WORK TASK
Write out again, exactly, the lines below starting at the one with "Mean electronic permittivity" and ending at the one with "At 0 K, r2SCAN finds a".

TASK INPUT
------------------------------------

CsRbAsBr5 (Imm2)

This crystal was derived from Cs2AsBr5 (I4mm) by replacing 50% of the Cs by Rb in an ordered pattern.

Method
r2SCAN: meta-GGA DFT (our DFT code), gave the structure
HSE06: hybrid DFT (our DFT code), at the r2SCAN geometry
PBEsol: plane-wave DFT (VASP), relaxed for itself

Computing times, on virtual CPUs of a shared AMD EPYC server
Method | k-points | One run
r2SCAN (our DFT code) | 4×4×4 | 67 s on 1 CPU
PBEsol (VASP) | 4×4×4 | not given
SCAN+rVV10 (VASP) | 4×4×4 | not given
r2SCAN+D3(BJ) (our DFT code) | 4×4×4 | 35 s on 1 CPU
M06-SX (VASP) | 3×3×3 | not given
HSE06 (our DFT code) | 3×3×3 | 68 s on 1 CPU
One run is the wall time to compute the 8-atom cell from scratch, at fixed geometry with those k-points, plus any analysis of its bands, orbitals and charges, which differs between methods.

The formation energy's elemental references include the Br2 molecule.

Properties
Property | r2SCAN | HSE06 | PBEsol
Band gap (eV) | 2.86 | 3.40 | 2.48
Formation energy (eV/atom) | −1.400 | n/a | −1.281
Volume per atom (Å³) | 38.70 | n/a | 37.05
Bulk modulus (GPa) | n/a | n/a | 11
Harmonic-mean hole mass (m_e) | 2.00 | n/a | 1.90
Mean electronic permittivity | 3.22 | n/a | 3.57

In r2SCAN the gap is indirect; the valence edge is mainly Br p; the conduction edge is mainly As p and Br p. BLYP in our DFT code disagrees on the harmonic-mean hole mass, giving 3.24 m_e.

Stability
At 0 K, r2SCAN finds a vibration that is very soft or unstable.

Structure
data_CsRbAsBr5
_symmetry_space_group_name_H-M 'Imm2'
_symmetry_Int_Tables_number 44
_cell_length_a 7.974
_cell_length_b 8.026
_cell_length_c 9.673
_cell_angle_alpha 90
_cell_angle_beta 90
_cell_angle_gamma 90
loop_
_atom_site_label
_atom_site_fract_x
_atom_site_fract_y
_atom_site_fract_z
As1 0 0 0.2342
Br1 0 0 0.99
Br2 0.2358 0.2348 0.2497
Rb1 0 0.5 0.4988
Cs1 0 0.5 0.0002

As has 5 Br at 2.36 to 2.67 Å.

Orthorhombic AgHg2InTe2Se2 from first principles

AgHg2InTe2Se2 was modelled from AgHg2InSe4 (I-42m) by replacing 50% of the Se by Te in an ordered pattern.

Method
We optimised the atoms and lattice with plane-wave r2SCAN in our DFT code, keeping the symmetry. For comparison we relaxed it with the hybrid HSE06 (VASP).

Computing times, on virtual CPUs of a shared AMD EPYC server
Method | k-points | One run
r2SCAN (our DFT code) | 5×5×5 | 2.3 min on 1 CPU
r2SCAN (VASP) | 5×5×5 | not given
MS0 (VASP) | 5×5×5 | not given
LAK (VASP) | 5×5×5 | not given
LC-ωPBE (our DFT code) | 3×3×3 | 91 s on 2 CPUs
HSE06 (VASP) | 3×3×3 | not given
One run is the wall time to compute the 8-atom cell from scratch, at fixed geometry with those k-points, plus any analysis of its bands, orbitals and charges, which differs between methods. Semilocal runs correct the energies, forces and stresses of LC-ωPBE (our DFT code) and HSE06 (VASP) for a coarse k-mesh, and a single run's time leaves them out.

Spin-orbit coupling is left out of the properties listed below, though the crystal holds Hg and Te. The HSE06 k-mesh is coarse, which can put its gap about 0.1 eV off.

Structure
The crystal is orthorhombic (Fmm2). Its primitive cell in JSON:
{"lattice_angstrom": [[-3.1851, 3.1851, 6.2618], [3.1851, -3.1851, 6.2618], [3.1821, 3.1821, -6.2618]], "species": ["Se", "Se", "Te", "Te", "Ag", "In", "Hg", "Hg"], "fractional": [[0.1346, 0.6234, 0.0], [0.6234, 0.1346, 0.0], [0.3672, 0.3672, 0.4896], [0.8776, 0.8776, 0.5104], [0.987, 0.987, 0.0], [0.4946, 0.4946, 0.0], [0.2578, 0.7578, 0.5], [0.7578, 0.2578, 0.5]]}

Properties
Band gap (eV): r2SCAN gives 0.00, HSE06 gives 0.40
Formation energy (eV/atom): r2SCAN gives −0.329, HSE06 gives −0.378
Volume per atom (Å³): r2SCAN gives 31.73, HSE06 gives 31.73

It has no band gap in r2SCAN. LC-ωPBE typically makes a semiconductor's gap 4.5 eV too wide. The hybrid LC-ωPBE in our DFT code disagrees on the band gap, giving 4.78 eV. The hybrid LC-ωPBE in the program VASP has no result, as it failed a test of convergence.

Stability
At 0 K, r2SCAN finds no imaginary vibration at the zone centre. Its r2SCAN energy of mixing from AgHg2InSe4 and AgHg2InTe4 in the I-42m structure is +12 meV/atom.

CaCoNiSi2 (P42/mmc)

CaCoNiSi2 was built from CaCoNiSi2 (I-4m2) by rearranging the Co and Ni atoms into a pattern of space group P42/mmc.

How was it computed?
The geometry is from r2SCAN (VASP, 500 eV cutoff) under symmetry constraints. Single-point runs followed with the hybrid HSE06 (our DFT code). Values from PBEsol (VASP) and the machine-learned potential MACE-MPA-0 follow a separate relaxation.

Computing times, on virtual CPUs of a shared AMD EPYC server
Method | k-points | One run
r2SCAN (VASP) | 9×9×3 | not given
PBEsol (VASP) | 9×9×3 | not given
v2-sregTM (VASP) | 9×9×3 | not given
r2SCAN (our DFT code) | 9×9×3 | 31 s on 1 CPU
HSE06 (our DFT code) | 9×9×3 | 76 s on 6 CPUs
HSE12 (our DFT code) | 9×9×3 | 63 s on 6 CPUs
MACE-MPA-0 | n/a | under 1 s on 1 CPU
One run is the wall time to compute the 10-atom cell from scratch, at fixed geometry with those k-points, plus any analysis of its bands, orbitals and charges, which differs between methods.

The properties listed below are for a state with no moment on Co or Ni. Optical values are for the mean permittivity over polarisations, from direct transitions, broadened by 0.1 eV or more, and lack excitons, local fields and phonons. They have a k-mesh of their own (12×12×4), which can leave them a few per cent off. Free electrons have Gaussian fillings of 0.2 eV here, and an assumed damping of 0.1 eV. In tests on known metals, the reflectance of orange or red light was typically 5 points off, but up to 30 in coloured ones such as copper and gold. In tests on known crystals, the index and extinction at 193 nm were typically 0.1 off, and at times 0.6. HSE06 tends to make a metal's bands too wide and its moments too large, so a GGA is often nearer to measurement. The density of states is a broadened average over interpolated bands, and can be 20% or more from the value at the Fermi level itself.

Where are the atoms?
The crystal is tetragonal (P42/mmc). Its primitive cell in POSCAR format:
CaCoNiSi2
1.0
3.9074 0 0
0 3.9074 0
0 0 9.7828
Si Ca Co Ni
4 2 2 2
Direct
0.5 0.5 0.8692
0 0 0.3692
0 0 0.6308
0.5 0.5 0.1308
0 0 0
0.5 0.5 0.5
0 0.5 0.75
0 0.5 0.25
0.5 0 0.25
0.5 0 0.75

What is known of its stability?
At 0 K, PBEsol in our DFT code finds no imaginary vibration at the zone centre.

What does the calculation predict?
Formation energy (eV/atom): r2SCAN gives −0.588, PBEsol gives −0.669, MACE-MPA-0 gives −0.619
Volume per atom (Å³): r2SCAN gives 14.94, PBEsol gives 14.69, MACE-MPA-0 gives 15.25
Reflectance at 589 nm (%): r2SCAN gives 47.5, PBEsol gives 49.4
Refractive index at 589 nm: r2SCAN gives 2.21, PBEsol gives 2.22
Extinction coefficient at 193 nm: r2SCAN gives 1.63, PBEsol gives 1.78
Bulk modulus (GPa): MACE-MPA-0 gives 98
Density of states at E_F (states/eV per atom): r2SCAN gives 0.69, HSE06 gives 0.53, PBEsol gives 0.70

It has no band gap in r2SCAN. It has none in HSE06 or HSE12 either.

------------------------------------

YOUR SOLUTION
Mean electronic permittivity | 3.22 | n/a | 3.57

In r2SCAN the gap is indirect; the valence edge is mainly Br p; the conduction edge is mainly As p and Br p. BLYP in our DFT code disagrees on the harmonic-mean hole mass, giving 3.24 m_e.

Stability
At 0 K, r2SCAN finds a vibration that is very soft or unstable.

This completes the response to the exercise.